Laboratories of all types use fume hoods as a means of protecting their employees from chemical exposure and the processes and experiments that are performed. A fume hood is generally considered the most important engineering control in any laboratory environment to provide protection from the inhalation of harmful chemicals as well as from fires and explosions.
However, based on a recent ANSI/ASHRAE evaluation of fume hood effectiveness, a significant portion of the hoods tested (28% to 38%) do not meet required performance standards. So how can you be sure that your employees are being protected?
Industry standards and regulations that address proper fume hood performance include:
- ANSI Z9.5-2012 (Laboratory Ventilation Standard), Section 8.10: “All hoods and exposure control devices shall be equipped with a flow indicator, flow alarm, or face velocity alarm indicator as applicable to alert users to improper exhaust flow.”
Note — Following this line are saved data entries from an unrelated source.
Simulation summary

ZnPd9Zr2 [P4/mmm], point defect Ti_Zr, 1 out of 4 / GGA-PBEsol / substitution energy: 0.76 eV
Ni6MgGe6 [P6/mmm], (10-11) surface plane, film 7.6 angstroms in thickness / r2SCAN meta-GGA / calculated band gap: 0.00 eV
CoIr2W [Amm2], neutral point defect V_W (site 2 of 2), 32-atom simulation cell, with respect to the elemental phases / GGA-PBEsol / formation energy: 3.10 eV
ordered PtI0.5BrCl1.5 [Cc] / mBEEF (remark: doubtful: it includes the strain energy of another functional's geometry) / formation energy: -0.44 eV per atom
Al4Co5W [P4/mmm], (110) surface plane, film 7.8 angstroms in thickness / PET-OMat-S (machine-learned potential) / surface energy: 2.31 J/m²
RhCaN [P4/mmm], (110) surface plane, film 5.0 angstroms in thickness / GGA-PBEsol / surface energy: 0.79 J/m²
Pt2PdCu3 [P4/mmm], (110) surface, 7.7 Å film / MS-B86bl (remark: doubtful) / density of states within about 0.2 eV of the Fermi level: 1.082 states/eV per atom
HfSc2Ge2 [P4/mbm] / PET-OMAD-S (machine-learned potential) / shear modulus (Hill average): 61.28 GPa / Young's modulus (Hill average): 151.2 GPa / elastic constant C11: 201.2 GPa / elastic constant C12: 44.65 GPa / elastic constant C13: 62.76 GPa / elastic constant C33: 122.9 GPa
DFT results

* Au5Ga2Bi2 [No. 2]: DFT-r2SCAN electrons per atom (filled shells, Au 5d) 9.6, band centre from the Fermi level (filled shells, Au 5d) -4.84 eV, electrons per atom (filled shells, Ga 4s) 1.4, band centre from the Fermi level (filled shells, Ga 4s) -6.75 eV, electrons per atom (filled shells, Ga 4p) 2.4, band centre from the Fermi level (filled shells, Ga 4p) -3.85 eV
* τ1-Fe3Al3Si2: DFT-r2SCAN elastic constant (C45) -1.4 GPa, elastic constant (C46) -11.1 GPa, elastic constant (C56) 1.1 GPa
* CaAtCl [No. 12]: r²SCAN+rVV10 electron mass within layers 0.95 m_e, electron density of states mass 2.7 m_e, effective density of conduction states at 300 K 1.1e+20 per cm³, distance to the next conduction band 0.01 eV, hole mass 1.0 m_e, hole mass within layers 0.70 m_e
* YCoRh2Ga4 [No. 166]: DFT-r2SCAN log moment slope with log volume 3.39, hydrostatic bulk modulus 118 GPa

DFT results

crystal, space group, theory, remark, result, measured
U3Sb2N2, "I4/mmm, tetragonal", hybrid DFT (HSE06), -, maximum magnetic moment on an individual atom 2.64 μB; magnetization 0.47 T; magnetic energy difference ΔE = E_other − EFM (lowest-energy other order) 57 meV per magnetic atom, -
RbMn3CrO8, Cm, r2SCAN+rVV10, -, maximum magnetic moment on an individual atom 2.53 μB; magnetization 0.00 T; magnetic energy difference ΔE = E_other − EFM (lowest-energy other order) -31 meV per magnetic atom, -
Tl3Mn4F13, "I4/mmm, tetragonal", DFT (r2SCAN), -, maximum magnetic moment on an individual atom 4.14 μB; magnetization 0.00 T; magnitude of the spin polarisation P at the Fermi energy 0.0 %; magnetic energy difference ΔE = E_other − EFM (lowest-energy other order) -4.1 meV per magnetic atom, -
BaLuFe3O7, "P312, trigonal", DFT (r2SCAN), -, maximum magnetic moment on an individual atom 3.78 μB; magnetization 0.00 T; magnetic energy difference ΔE = E_other − EFM (lowest-energy other order) -355 meV per magnetic atom, -
Na2Ba2V3F12, "P-3, trigonal", r2SCAN+U, -, maximum magnetic moment on an individual atom 2.24 μB; magnetization 0.00 T; magnetic energy difference ΔE = E_other − EFM (lowest-energy other order) -99.4 meV per magnetic atom, -
Gd3GaBr3, "Pm-3m, cubic", DFT (r2SCAN), -, maximum magnetic moment on an individual atom 7.08 μB; magnetization 0.00 T; magnitude of the spin polarisation P at the Fermi energy 0.0 %; magnetic energy difference ΔE = E_other − EFM (lowest-energy other order) -32 meV per magnetic atom, -
Sr2Mn2BiAs3, "Imm2, orthorhombic", DFT (r2SCAN), -, maximum magnetic moment on an individual atom 3.98 μB; magnetization 0.00 T; magnetic energy difference ΔE = E_other − EFM (lowest-energy other order) -415 meV per magnetic atom, -
MnAs2O7, "C2, monoclinic", DFT (r2SCAN), -, maximum magnetic moment on an individual atom 2.45 μB; magnetization 0.00 T; magnetic energy difference ΔE = E_other − EFM (lowest-energy other order) -10 meV per magnetic atom, -
Ag2FeO4, "Fddd, orthorhombic", r2SCAN+U, -, maximum magnetic moment on an individual atom 3.61 μB; magnetization 0.50 T; magnitude of the spin polarisation P at the Fermi energy 96 %; magnetic energy difference ΔE = E_other − EFM (lowest-energy other order) 51 meV per magnetic atom, -
Mn2Nb(CN)8, P422, DFT (r2SCAN), -, maximum magnetic moment on an individual atom 3.95 μB; magnetization 0.25 T; magnetic energy difference ΔE = E_other − EFM (lowest-energy other order) 153 meV per magnetic atom, -
tetragonal antiperovskite Cr3AsN, -, DFT (PBE), -, maximum magnetic moment on an individual atom 1.65 μB; magnetization 0.13 T; magnitude of the spin polarisation P at the Fermi energy 3 %, -
ReOCl2, "C2/m, monoclinic", r2SCAN+rVV10, -, maximum magnetic moment on an individual atom 0.37 μB; magnetization 0.00 T; magnitude of the spin polarisation P at the Fermi energy 0.0 %; magnetic energy difference ΔE = E_other − EFM (lowest-energy other order) -10 meV per magnetic atom, -
Fe(OH)Cl2·H2O, "P1, triclinic", DFT (r2SCAN), -, maximum magnetic moment on an individual atom 3.74 μB; magnetization 0.00 T; magnetic energy difference ΔE = E_other − EFM (lowest-energy other order) -114 meV per magnetic atom, -
FeCo4, Pnma, DFT (PBE), -, maximum magnetic moment on an individual atom 2.53 μB; magnetization 1.87 T; magnitude of the spin polarisation P at the Fermi energy 69 %; magnetic energy difference ΔE = E_other − EFM (lowest-energy other order) 43 meV per magnetic atom, Fe0.2Co0.8 (alloy): saturation moment per atom 1.95 μB
VMo3O6, "R3, rhombohedral", r2SCAN+U+rVV10, -, maximum magnetic moment on an individual atom 1.70 μB; magnetization 0.10 T; magnetic energy difference ΔE = E_other − EFM (lowest-energy other order) -168 meV per magnetic atom, -
Gd2Ga3Ge, P-6m2, DFT (r2SCAN), -, maximum magnetic moment on an individual atom 7.16 μB; magnetization 0.00 T; magnitude of the spin polarisation P at the Fermi energy 0.0 %; magnetic energy difference ΔE = E_other − EFM (lowest-energy other order) -14 meV per magnetic atom, -
LiNi2TeO6, "Pc, monoclinic", DFT (r2SCAN), the magnetic order is undecided, maximum magnetic moment on an individual atom 1.63 μB; magnetization 0.00 T; magnetic energy difference ΔE = E_other − EFM (lowest-energy other order) -12 meV per magnetic atom, -
GdZnTl, "P63/mmc, hexagonal", DFT (r2SCAN), -, maximum magnetic moment on an individual atom 7.27 μB; magnetization 1.25 T; magnitude of the spin polarisation P at the Fermi energy 7 %; magnetic energy difference ΔE = E_other − EFM (lowest-energy other order) 3 meV per magnetic atom, -
Mn5O6, "C2, monoclinic", r2SCAN+U, the magnetic order is undecided, maximum magnetic moment on an individual atom 4.16 μB; magnetization 1.21 T; magnetic energy difference ΔE = E_other − EFM (lowest-energy other order) -29 meV per magnetic atom, -
Cr4O5, I-4m2, DFT (r2SCAN), -, maximum magnetic moment on an individual atom 2.63 μB; magnetization 0.00 T; magnitude of the spin polarisation P at the Fermi energy 0.0 %; magnetic energy difference ΔE = E_other − EFM (lowest-energy other order) -140 meV per magnetic atom, -
Sr2TaVO6, "P4/mbm, tetragonal", r2SCAN+U, -, maximum magnetic moment on an individual atom 1.43 μB; magnetization 0.00 T; magnetic energy difference ΔE = E_other − EFM (lowest-energy other order) -81 meV per magnetic atom, -
RbMnCrF6, "F-43m, cubic", DFT (PBE), -, maximum magnetic moment on an individual atom 4.14 μB; magnetization 0.68 T; magnetic energy difference ΔE = E_other − EFM (lowest-energy other order) 13 meV per magnetic atom, -
Ti4Ni4Be2Si5, "I4/mmm, tetragonal", DFT (r2SCAN), the magnetic order is undecided, maximum magnetic moment on an individual atom 0.14 μB; magnetization 0.06 T; magnitude of the spin polarisation P at the Fermi energy 8 %; magnetic energy difference ΔE = E_other − EFM (lowest-energy other order) 2 meV per magnetic atom, -
Mn2FeF6, "Cmmm, orthorhombic", r2SCAN+U, -, maximum magnetic moment on an individual atom 4.25 μB; magnetization 0.10 T; magnetic energy difference ΔE = E_other − EFM (lowest-energy other order) -20 meV per magnetic atom, -
FeCoRhAl, "F-43m, cubic", DFT (PBE), -, maximum magnetic moment on an individual atom 3.02 μB; magnetization 1.12 T; magnitude of the spin polarisation P at the Fermi energy 28 %; magnetic energy difference ΔE = E_other − EFM (lowest-energy other order) 61.1 meV per magnetic atom, -
Sr2CrRuO5, "I4mm, tetragonal", DFT (r2SCAN), -, maximum magnetic moment on an individual atom 2.03 μB; magnetization 0.00 T; magnitude of the spin polarisation P at the Fermi energy 100 %, -
Ba4CoTi3O11, "Cmm2, orthorhombic", DFT (r2SCAN), -, maximum magnetic moment on an individual atom 2.39 μB; magnetization 0.00 T; magnetic energy difference ΔE = E_other − EFM (lowest-energy other order) -8 meV per magnetic atom, -
BiCu3Ir4O12, "Im-3, cubic", DFT (r2SCAN), the magnetic order is undecided, maximum magnetic moment on an individual atom 0.59 μB; magnetization 0.32 T; magnitude of the spin polarisation P at the Fermi energy 42 %; magnetic energy difference ΔE = E_other − EFM (lowest-energy other order) 3 meV per magnetic atom, -
Ni4TiGeO8, "F-43m, cubic", r2SCAN+U, -, maximum magnetic moment on an individual atom 1.69 μB; magnetization 0.00 T; magnetic energy difference ΔE = E_other − EFM (lowest-energy other order) -2 meV per magnetic atom, -
KUO3, "Pm-3m, cubic", r2SCAN+U, -, maximum magnetic moment on an individual atom 0.93 μB; magnetization 0.00 T; magnetic energy difference ΔE = E_other − EFM (lowest-energy other order) -16 meV per magnetic atom, "ordered moment 0.2 μB (for U, low-temperature neutron powder diffraction)"
Ba4Fe3ZrO12, "Im-3, cubic", r2SCAN+U, -, maximum magnetic moment on an individual atom 3.32 μB; magnetization 0.53 T; magnetic energy difference ΔE = E_other − EFM (lowest-energy other order) 20.4 meV per magnetic atom, -
SrMn5O6, "P31m, trigonal", PBE+U, -, maximum magnetic moment on an individual atom 4.06 μB; magnetization 0.00 T; magnetic energy difference ΔE = E_other − EFM (lowest-energy other order) -84 meV per magnetic atom, -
methylated amorphous SiO2 (a model of SiOCH), with 2.8 Si-CH3 and 1.4 OH per nm², reaction OH* + BuPO3H2 → O2P(OH)Bu* + H2O (BuPO3H2 = butylphosphonic acid), 1.45 nm² cell, gas at 10 Pa; transition-state theory on HSE06-D3(BJ)//r2SCAN+rVV10 (remark: r2SCAN+rVV10 missed its lab check on sticking probabilities; one patch of a glass that a learned potential made; the slab may have a lower form); log10 of the site-normalised net rate (s⁻¹) at 150 °C, parallel reactions not considered: 1.1; log10 of the site-normalised net rate (s⁻¹) at 250 °C, parallel reactions not considered: 0.4; log10 of the site-normalised net rate (s⁻¹) at 350 °C, parallel reactions not considered: -0.2; log10 of the site-normalised net rate (s⁻¹) at 450 °C, parallel reactions not considered: -0.7
bare Ru(0001), reaction RuCp2 → Ru(C5H5)* + C5H5* (dissociative adsorption), 1.01 nm² cell; r2SCAN+rVV10 (remark: crowded by its periodic images; the saddle covers only a later part of the step; the saddle may be that of another motion); TS bond length r(Ru–C), shortest of 5 bonds broken in the reaction: 2.44 Å; TS bond length r(Ru–C), longest of 5 bonds broken in the reaction: 4.78 Å; minimum possible magnitude of the imaginary frequency at the saddle point: 50 cm⁻¹
low-density amorphous InGaZnO4 (5.53 g/cm³), O atom (bonded to 3 In and 1 Ga; 2.92 Å from the defect) at an O vacancy (charge 0; the missing O was bonded to 2 In and 1 Ga; nearest metals In at 1.5 Å, Ga at 1.7 Å, In at 2.5 Å, Zn at 3.2 Å and In at 3.5 Å); r2SCAN (remark: not checked against measurements; a learned potential made the glass; with the core hole its sign may differ); initial-state O 1s core-level binding energy shift relative to the O average in the defect-free film: -0.02 eV; initial-state O 1s core-level binding energy shift relative to the same atom in the defect-free structure: -0.11 eV
Zr (zirconium) in P63/mmc, N–vacancy complex, N next to 5 Zr, including the vacancy's formation, N taken from NH3 with release of H2; r2SCAN (remark: not checked against measurements; a site further from the vacancy may bind it more); solution energy E_sol excluding zero-point energy: -0.33 eV; E_sol (with ZPE): -0.77 eV
interfacial In in the Cu(111)/SiO2(0001) coincidence interface (crystalline SiO2, α-quartz structure, O-terminated), one solute atom per 0.66 nm², matched at 4:1 surface cells, rotated by 0°, SiO2 strained by 2.8% and 2.8%; RPBE (remark: the same calculation in r2SCAN missed its lab check; an idealized interface, with no sites tried inside the SiO2; the conductor would break within itself first; the bare oxygen-rich face may have a lower form); Rice-Wang change in work of separation per solute atom, solute on the Cu fracture surface (negative if embrittling): -0.59 eV
C2H5(a) → CH3CH(a) + H(a) on TiN(100)-N/Ti; harmonic transition-state theory on optB88-vdW//rev-vdW-DF2 (remark: the same calculation in rev-vdW-DF2 missed its lab check on barriers); log₁₀ of the forward rate constant kf (s⁻¹) at 200 °C: -7.7; log₁₀ of the forward rate constant kf (s⁻¹) at 300 °C: -4.3; log₁₀ of the forward rate constant kf (s⁻¹) at 400 °C: -1.8; base-10 logarithm of the per-site reverse rate constant in s⁻¹ at 300 °C and unit coverages: 8.2
BN (boron nitride) in F-43m, arsenic interstitial, charge -1, no free-carrier scattering, 1e20 defects/cm³; HSE06 (partly with r2SCAN force constants) + T-matrix and Boltzmann transport (remark: the same calculation in r2SCAN missed its lab check on dopants that give free carriers; the defect's scattering is probably a little low; from a small supercell, whose images affect the defect strongly); mean inverse phonon lifetime at 3 THz from defect-induced force-constant changes alone: 0.31 ns⁻¹; mean inverse phonon lifetime at 4 THz from defect-induced force-constant changes alone: 1.1 ns⁻¹; mean inverse phonon lifetime at 6 THz from defect-induced force-constant changes alone: 8.4 ns⁻¹; mean inverse phonon lifetime at 8 THz from defect-induced force-constant changes alone: 97 ns⁻¹; mean inverse phonon lifetime at 12 THz from defect-induced force-constant changes alone: 200 ns⁻¹; mean inverse phonon lifetime at 16 THz from defect-induced force-constant changes alone: 170 ns⁻¹
W (wolfram) in Im-3m, vacancy-mediated migration of silver, on W's site, paired with a vacancy of W; r2SCAN; silver Bader net charge in the minimum-energy state: -0.48 e; Ag magnetic moment in the lowest-energy configuration: 0.0 μ_B; ΔV_rel (ground state): -4.6 Å^3; minimum Ag-W distance in the ground state: 2.72 Å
DFT results

LC-ωPBE-D3(BJ)/SMD//B3LYP-D4 gives the aqueous cleavage of the Y-O bond of YCl2(H2O)-OY(OH)2(H2O) (a cluster model of Y2O3) by H3PO4 (3 further explicit waters, etchant at 1 mol/L, a path on which the metal first binds the new group) (remark: this method missed its lab check; includes the metal's uptake of water; the metal may hold too few waters; forms with a further bridge, which can be much lower, were left out) a ΔGRC relative to isolated reactants (T = 25 °C) of -136.9 kJ mol⁻¹, an activation free energy from the separated reactants to the first transition state (Y–O bond formation) at 25 °C of -129.3 kJ mol⁻¹, a Gibbs free energy at 25 °C of intermediate Int1 (after the metal binds a new ligand other than water, before bond cleavage) referenced to the infinitely separated reactants of -184.2 kJ mol⁻¹, a ΔG‡(TS2, H transfer) measured from the separated reactants at 25 °C of -145.1 kJ mol⁻¹, a G_rel of intermediate 2 after coordination of a new non-water ligand to the metal and before bond cleavage (25 °C, reference: separated reactants) of -145.4 kJ mol⁻¹ and a ΔG‡ for Y-O bond cleavage via TS3 measured from the separated reactants at 25 °C of -138.6 kJ mol⁻¹.

ωB97M-V/C-PCM//B3LYP-D4 gives the rupture of the Si–N bond of Si(OH)3-NHSiH3 (a molecular model of silicon nitride) by the OH⁻ anion together with the N(CH3)4⁺ cation in water (3 further explicit waters, etchant at 1 mol/L, its parts already together, associative path) (remark: this method missed its lab check) a ΔGRC relative to isolated reactants (T = 25 °C) of -33.2 kJ mol⁻¹, an activation free energy from the separated reactants to the first transition state (Si–O bond formation) at 25 °C of 26.6 kJ mol⁻¹, a Gibbs free energy at 25 °C of adduct intermediate Int1 referenced to the infinitely separated reactants of 1.2 kJ mol⁻¹, a ΔG‡(TS2, H transfer) measured from the separated reactants at 25 °C of 33.2 kJ mol⁻¹, a free energy of intermediate 2 (an adduct) with respect to the isolated reactants at 25 °C of 25.3 kJ mol⁻¹ and a ΔG(separated reactants → product complex) at 25 °C of -51.2 kJ mol⁻¹.

LC-ωPBE-D3(BJ)/SMD//B3LYP-D4 gives SiGe oxide etching by acid hydrolysis with H3O⁺(aq) (cluster SiF3-OGe(OH)3, Si-O bond broken) (3 further explicit waters, etchant at 1 mol/L, associative path) (remark: this method missed its lab check; probably too high, as the hydronium must stay beside the bond) a ΔGRC relative to isolated reactants (T = 25 °C) of 37.4 kJ mol⁻¹, an activation free energy from the separated reactants to the first transition state (Si–O bond formation) at 25 °C of 56.8 kJ mol⁻¹, a Gibbs free energy at 25 °C of adduct intermediate Int1 referenced to the infinitely separated reactants of 41.1 kJ mol⁻¹, a ΔG‡(TS2, H transfer) measured from the separated reactants at 25 °C of 53.3 kJ mol⁻¹, a free energy of intermediate 2 (an adduct) with respect to the isolated reactants at 25 °C of 53.5 kJ mol⁻¹ and a ΔG(separated reactants → adduct IM3) at 25 °C of 49.2 kJ mol⁻¹.

r2SCAN-D4/SMD//B3LYP-D4 predicts that Si nitride Si-N scission by H3PO4 (Si(NH2)3-NHSiH3 cluster, aqueous phase) (3 further explicit waters, etchant at 1 mol/L, associative path) (remark: this method missed its lab check) has a ΔGRC relative to isolated reactants (T = 25 °C) of -19.6 kJ mol⁻¹, an activation free energy from the separated reactants to the first transition state (Si–O bond formation) at 25 °C of 4.5 kJ mol⁻¹, a Gibbs free energy at 25 °C of adduct intermediate Int1 referenced to the infinitely separated reactants of -42.3 kJ mol⁻¹, a Gibbs free energy of TS2 (2 H transfers) relative to the separated reactants at 25 °C of -37.8 kJ mol⁻¹, a free energy of intermediate 2 (an adduct) with respect to the isolated reactants at 25 °C of -76.7 kJ mol⁻¹ and a G(TS3, 2 H transfers) − ΣG(isolated reactants) at 25 °C of -33.5 kJ mol⁻¹.

LC-ωPBE-D3(BJ)/SMD//B3LYP-D4 predicts that hydrolysis of the Si–N bond in the silicon nitride cluster model Si(NHSiH3)2(NH2)-NH2 by water in aqueous solution (3 further explicit waters, in pure water, associative path) (remark: this method missed its lab check) has a ΔGRC relative to isolated reactants (T = 25 °C) of 14.3 kJ mol⁻¹, an activation free energy from the separated reactants to the first transition state (Si–O bond formation) at 25 °C of 76.8 kJ mol⁻¹, a free energy of the adduct intermediate relative to the isolated reactants at 25 °C of -7.7 kJ mol⁻¹, a ΔG(isolated reactants → transition state 2) for cleavage of the Si–N bond at 25 °C of -1.4 kJ mol⁻¹ and a ΔG(separated reactants → product complex) at 25 °C of -37.9 kJ mol⁻¹.

LC-ωPBE-D3(BJ)/SMD//B3LYP-D4 predicts that the aqueous cleavage of the Si-O bond of Si(OSiH3)2(SiH3)-OSiH3 (a cluster model of silicon's native oxide) by acid hydrolysis with H3O⁺ (3 further explicit waters, etchant at 1 mol/L, associative path) (remark: this method missed its lab check; probably too high, as the hydronium must stay beside the bond) has a ΔGRC relative to isolated reactants (T = 25 °C) of 46.8 kJ mol⁻¹, a free energy of the adduct intermediate relative to the isolated reactants at 25 °C of 92.7 kJ mol⁻¹, a Gibbs free energy of TS2 (Si–O bond cleavage with H transfer) relative to the separated reactants at 25 °C of 96.0 kJ mol⁻¹ and a ΔG(separated reactants → product complex) at 25 °C of 55.8 kJ mol⁻¹.

ωB97M-V/C-PCM//B3LYP-D4 gives F⁻-induced rupture of the Si–Si bond in the model silicon cluster SiH2(SiH3)-SiH3 in water with NH4⁺ present (3 further explicit waters, etchant at 1 mol/L, its parts already together, associative path) (remark: this method missed its lab check) a ΔGRC relative to isolated reactants (T = 25 °C) of 37.5 kJ mol⁻¹, an activation free energy from the separated reactants to the first transition state (Si–F bond formation) at 25 °C of 64.6 kJ mol⁻¹, a Gibbs free energy at 25 °C of adduct intermediate Int1 referenced to the infinitely separated reactants of 57.0 kJ mol⁻¹, a relative Gibbs energy ΔG of INT2 (bond cleaved, incoming group bound to the central atom, 25 °C, separated reactants as zero) of 94.6 kJ mol⁻¹, a free energy of TS3 with respect to the isolated reactants at 25 °C for Si–O bond formation with 2 hydrogen transfers of 104.4 kJ mol⁻¹ and a ΔG(separated reactants → product complex) at 25 °C of -24.9 kJ mol⁻¹.

PBE0-D3(BJ)/SMD//B3LYP-D4 predicts that the reaction of the OH⁻ anion with SiHF2–GeH3 (model compound for SiGe) that cleaves the Si–Ge linkage in water (3 further explicit waters, etchant at 1 mol/L, associative path) (remark: this method missed its lab check) has a ΔGRC relative to isolated reactants (T = 25 °C) of 36.2 kJ mol⁻¹, a Gibbs free energy at 25 °C of adduct intermediate Int1 referenced to the infinitely separated reactants of -49.8 kJ mol⁻¹, a ΔG(isolated reactants → transition state 2) for cleavage of the Si–Ge bond at 25 °C of -20.5 kJ mol⁻¹, a relative Gibbs energy ΔG of INT2 (bond cleaved, incoming group bound to the central atom, 25 °C, separated reactants as zero) of -42.3 kJ mol⁻¹, a Gibbs free energy of TS3 (H transfer) relative to the separated reactants at 25 °C of -42.6 kJ mol⁻¹ and a ΔG(separated reactants → product complex) at 25 °C of -135.8 kJ mol⁻¹.

ωB97M-V/SMD//B3LYP-D4 gives Si–O bond cleavage in SiF3-OSiH3 (SiO2 cluster model) by HF with HCl in aqueous solution (3 further explicit waters, etchant at 1 mol/L, its parts already together, associative path) (remark: this method missed its lab check) a ΔGRC relative to isolated reactants (T = 25 °C) of 23.2 kJ mol⁻¹, a free energy of TS1 (Si–F formation with H transfer) relative to the isolated reactants at 25 °C of 35.3 kJ mol⁻¹, a Gibbs free energy at 25 °C of adduct intermediate Int1 referenced to the infinitely separated reactants of 21.3 kJ mol⁻¹, a free energy of intermediate 2 (an adduct) with respect to the isolated reactants at 25 °C of 32.3 kJ mol⁻¹, a ΔG(separated reactants → adduct IM3) at 25 °C of 13.5 kJ mol⁻¹ and a relative Gibbs free energy of transition state 4 at 25 °C (Si–O bond cleavage and H transfer, separated reactants = 0) of 39.9 kJ mol⁻¹.

LC-ωPBE-D3(BJ)/SMD//B3LYP-D4 predicts that the aqueous-phase reaction of HCl with Si(SiH3)2(OH)-SiH3 (Si cluster model) that breaks the Si-Si bond (3 further explicit waters, etchant at 1 mol/L, its parts already together, direct path with no adduct) (remark: this method missed its lab check) has a ΔGRC relative to isolated reactants (T = 25 °C) of 12.9 kJ mol⁻¹, a ΔG‡ relative to separated reactants (Si-Cl forming, Si-Si breaking, 2 H transfers, 25 °C) of 131.8 kJ mol⁻¹ and a ΔG(separated reactants → product complex) at 25 °C of -46.8 kJ mol⁻¹.

ωB97M-V/C-PCM//B3LYP-D4 predicts that Si-N bond breaking by HF(aq) in SiCN modeled as a Si(NH2)3-NHSi(CH3)3 cluster (3 further explicit waters, etchant at 1 mol/L, associative path) (remark: this method missed its lab check) has a ΔGRC relative to isolated reactants (T = 25 °C) of 9.3 kJ mol⁻¹, an activation free energy from the separated reactants to the first transition state (Si–F bond formation) at 25 °C of 21.6 kJ mol⁻¹, a Gibbs free energy at 25 °C of adduct intermediate Int1 referenced to the infinitely separated reactants of -36.3 kJ mol⁻¹, a free energy of intermediate 2 (an adduct) with respect to the isolated reactants at 25 °C of 10.8 kJ mol⁻¹, a Gibbs free energy of TS3 (H transfer) relative to the separated reactants at 25 °C of 15.6 kJ mol⁻¹ and a ΔG(separated reactants → adduct IM3) at 25 °C of -1.1 kJ mol⁻¹.

LC-ωPBE-D3(BJ)/SMD//B3LYP-D4 predicts that the aqueous cleavage of the Si-N bond of Si(NH2)(OH)2-N(SiH3)2 (a cluster model of silicon nitride) by water (3 further explicit waters, in pure water, associative path) (remark: this method missed its lab check) has a ΔGRC relative to isolated reactants (T = 25 °C) of 15.1 kJ mol⁻¹, a Gibbs energy change at 25 °C on going from the separated reactants to transition state 1 (Si-O formation accompanied by 2 H transfers) of 54.1 kJ mol⁻¹, a Gibbs free energy at 25 °C of adduct intermediate Int1 referenced to the infinitely separated reactants of 2.8 kJ mol⁻¹, a free energy of intermediate 2 (an adduct) with respect to the isolated reactants at 25 °C of 56.3 kJ mol⁻¹ and a ΔG(separated reactants → product complex) at 25 °C of -31.0 kJ mol⁻¹.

- ANSI Z9.2 -2018 (Fundamentals Governing the Design and Operation of Local Exhaust Ventilation Systems): “Hood performance monitoring devices or testing procedures shall be provided. A real-time continuous hood performance monitor shall be provided if failed hood performance could result in hazardous conditions for persons using the hood.”
- NFPA 45-2015 (Standard on Fire Protection for Laboratories) Section 7.8.7: “A measuring device for indicating that the hood airflow remains within safe design limits shall be provided on each chemical fume hood. The measuring device for hood airflow shall be a permanently installed device and shall provide continuous indication to the hood user of adequate airflow and alert inadequate hood airflow by a combination of an audible and visual alarm. Where an audible alarm could compromise the safety of the user or the research, alternative means of alarm shall be considered.”
- 29 CFR 1910.1450 (OSHA Laboratory Standard): Chemical Hygiene Plans must include “a requirement that fume hoods and other protective equipment are functioning properly and specific measures that shall be taken to ensure proper and adequate performance of such equipment.”
In order to meet the OSHA requirement that specific measures are taken to ensure proper fume hood performance, a continuous visual air monitoring device should be installed on every fume hood as specified in the ANSI and NFPA standards. Ideally, the air monitoring device should be connected to an audible alarm. Performance monitoring equipment allows the hood user to check and monitor the reliability of the hood system over time. These devices may not be added by the manufacturer, or at the time of fume hood installation, and may need to be addressed once the fume hood is installed. Air monitoring devices and alarms should be on an annual preventative maintenance and calibration plan.